#### Document excerpt:
------------------------------------------------------------

LinuxLists.cc - [PATCH 1/1] fat: improve sync performance by grouping writes revised again

2006-11-01 16:24:32

Subject: [PATCH 1/1] fat: improve sync performance by grouping writes revised again

From: Holden Karau <[email protected]> http://www.holdenkarau.com
This is an attempt at improving fat_mirror_bhs in sync mode [namely it
writes all of the data for a backup block, and then blocks untill
finished]. The old behavior would write & block in smaller chunks, so
this should be slightly faster. It also removes the fix me requesting
that it be fixed to behave this way :-)
Signed-off-by: Holden Karau <[email protected]>
---
This is an improved version of an earlier patch, I've cleaned up the
formatting, it now also groups the write for the primary fat block
[so even if the user has only 2 FATs it should still be slightly
faster]. and it now handles running running out of memory more
gracefully. If no one objects, I'd like to see if it would be possible to
put this in the -mm tree to make sure it doesn't eat anyones fs :-)

------------------------------------------------------------

#### Activities:
- 1) According to the fat sync patch message, into which tree would the sender like to see the patch put?
- 2) List the three improvements that the fat sync patch message, in the part starting "This is an improved version of an earlier patch", names for this version.
- 3) In one to three sentences, explain why the change to fat_mirror_bhs in sync mode should be slightly faster than the old behavior, based on the fat sync patch message.

------------------------------------------------------------

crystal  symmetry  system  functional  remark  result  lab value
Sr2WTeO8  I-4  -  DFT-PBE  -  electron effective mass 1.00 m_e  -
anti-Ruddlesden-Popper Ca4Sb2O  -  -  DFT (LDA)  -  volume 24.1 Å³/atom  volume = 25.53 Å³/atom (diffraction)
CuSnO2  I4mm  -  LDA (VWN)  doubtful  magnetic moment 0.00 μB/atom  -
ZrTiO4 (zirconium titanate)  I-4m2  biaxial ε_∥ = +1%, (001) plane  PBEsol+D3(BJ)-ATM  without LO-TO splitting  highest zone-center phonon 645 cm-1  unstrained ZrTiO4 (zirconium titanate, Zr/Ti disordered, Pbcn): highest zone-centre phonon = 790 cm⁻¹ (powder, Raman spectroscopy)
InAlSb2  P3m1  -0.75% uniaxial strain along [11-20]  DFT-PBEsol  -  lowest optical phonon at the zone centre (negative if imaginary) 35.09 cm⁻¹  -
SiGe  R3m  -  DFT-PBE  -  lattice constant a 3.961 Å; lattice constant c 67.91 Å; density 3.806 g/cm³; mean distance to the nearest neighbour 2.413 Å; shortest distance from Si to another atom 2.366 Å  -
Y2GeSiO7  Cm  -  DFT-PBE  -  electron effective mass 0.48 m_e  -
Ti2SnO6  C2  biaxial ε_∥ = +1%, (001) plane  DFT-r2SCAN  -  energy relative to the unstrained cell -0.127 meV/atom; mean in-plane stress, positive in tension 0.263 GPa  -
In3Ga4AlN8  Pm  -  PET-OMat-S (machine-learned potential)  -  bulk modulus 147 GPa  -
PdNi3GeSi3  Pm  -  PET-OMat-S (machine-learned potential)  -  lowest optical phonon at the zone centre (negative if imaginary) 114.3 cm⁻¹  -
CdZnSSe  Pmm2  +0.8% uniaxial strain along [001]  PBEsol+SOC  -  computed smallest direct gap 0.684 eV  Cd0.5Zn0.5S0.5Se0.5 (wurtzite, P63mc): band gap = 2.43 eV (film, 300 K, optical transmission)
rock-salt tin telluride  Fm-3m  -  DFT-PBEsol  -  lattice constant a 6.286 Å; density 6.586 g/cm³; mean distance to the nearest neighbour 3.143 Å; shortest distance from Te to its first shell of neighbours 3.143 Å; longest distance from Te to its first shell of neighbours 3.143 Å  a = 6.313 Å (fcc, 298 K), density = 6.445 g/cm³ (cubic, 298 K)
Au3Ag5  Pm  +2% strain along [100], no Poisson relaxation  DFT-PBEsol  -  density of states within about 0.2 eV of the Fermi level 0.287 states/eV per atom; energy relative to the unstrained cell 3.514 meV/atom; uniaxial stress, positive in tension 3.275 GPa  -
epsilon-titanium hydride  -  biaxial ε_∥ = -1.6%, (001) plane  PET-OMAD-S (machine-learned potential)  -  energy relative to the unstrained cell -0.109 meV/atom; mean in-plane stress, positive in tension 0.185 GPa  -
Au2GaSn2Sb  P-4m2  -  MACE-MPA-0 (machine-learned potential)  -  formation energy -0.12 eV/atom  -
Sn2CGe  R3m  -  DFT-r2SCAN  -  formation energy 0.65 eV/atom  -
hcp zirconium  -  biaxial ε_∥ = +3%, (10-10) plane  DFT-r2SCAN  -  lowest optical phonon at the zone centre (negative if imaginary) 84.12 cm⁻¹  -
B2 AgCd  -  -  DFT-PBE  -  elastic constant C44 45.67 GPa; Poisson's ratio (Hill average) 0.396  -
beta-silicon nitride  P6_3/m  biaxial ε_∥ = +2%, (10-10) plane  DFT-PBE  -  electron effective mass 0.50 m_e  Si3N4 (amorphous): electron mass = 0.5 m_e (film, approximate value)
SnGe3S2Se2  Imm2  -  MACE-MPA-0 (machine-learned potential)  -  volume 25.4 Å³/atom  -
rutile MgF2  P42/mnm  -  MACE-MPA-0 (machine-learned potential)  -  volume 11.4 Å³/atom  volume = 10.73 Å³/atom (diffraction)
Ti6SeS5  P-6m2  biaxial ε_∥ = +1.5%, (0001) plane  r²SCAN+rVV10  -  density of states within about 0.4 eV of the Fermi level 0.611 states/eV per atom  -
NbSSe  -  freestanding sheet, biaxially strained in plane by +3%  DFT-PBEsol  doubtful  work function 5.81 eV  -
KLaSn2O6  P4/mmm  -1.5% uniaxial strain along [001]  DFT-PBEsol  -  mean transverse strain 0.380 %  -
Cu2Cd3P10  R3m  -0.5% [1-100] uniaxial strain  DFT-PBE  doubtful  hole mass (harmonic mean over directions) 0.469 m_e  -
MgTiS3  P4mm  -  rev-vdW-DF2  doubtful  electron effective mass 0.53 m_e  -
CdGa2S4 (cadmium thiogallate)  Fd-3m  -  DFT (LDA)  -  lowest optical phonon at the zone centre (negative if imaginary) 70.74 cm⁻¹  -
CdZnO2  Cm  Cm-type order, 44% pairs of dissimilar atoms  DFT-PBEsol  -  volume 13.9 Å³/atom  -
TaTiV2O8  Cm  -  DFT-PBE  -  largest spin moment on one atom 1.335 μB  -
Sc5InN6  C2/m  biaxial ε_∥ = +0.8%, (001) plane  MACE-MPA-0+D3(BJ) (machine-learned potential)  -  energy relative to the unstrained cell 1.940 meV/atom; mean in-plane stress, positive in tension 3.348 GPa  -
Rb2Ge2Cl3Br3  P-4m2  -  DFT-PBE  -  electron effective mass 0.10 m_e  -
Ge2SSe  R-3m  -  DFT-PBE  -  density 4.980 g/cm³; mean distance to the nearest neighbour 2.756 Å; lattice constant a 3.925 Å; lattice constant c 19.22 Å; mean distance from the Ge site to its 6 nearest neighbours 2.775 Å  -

------------------------------------------------------------

#### Answers to each task:
- 1) The -mm tree.

- 2)
- The formatting has been cleaned up.
- It now also groups the write for the primary fat block.
- It now handles running out of memory more gracefully.

- 3) The old behavior would write and block in smaller chunks. The patch instead writes all of the data for a backup block and then blocks until finished, so it should be slightly faster.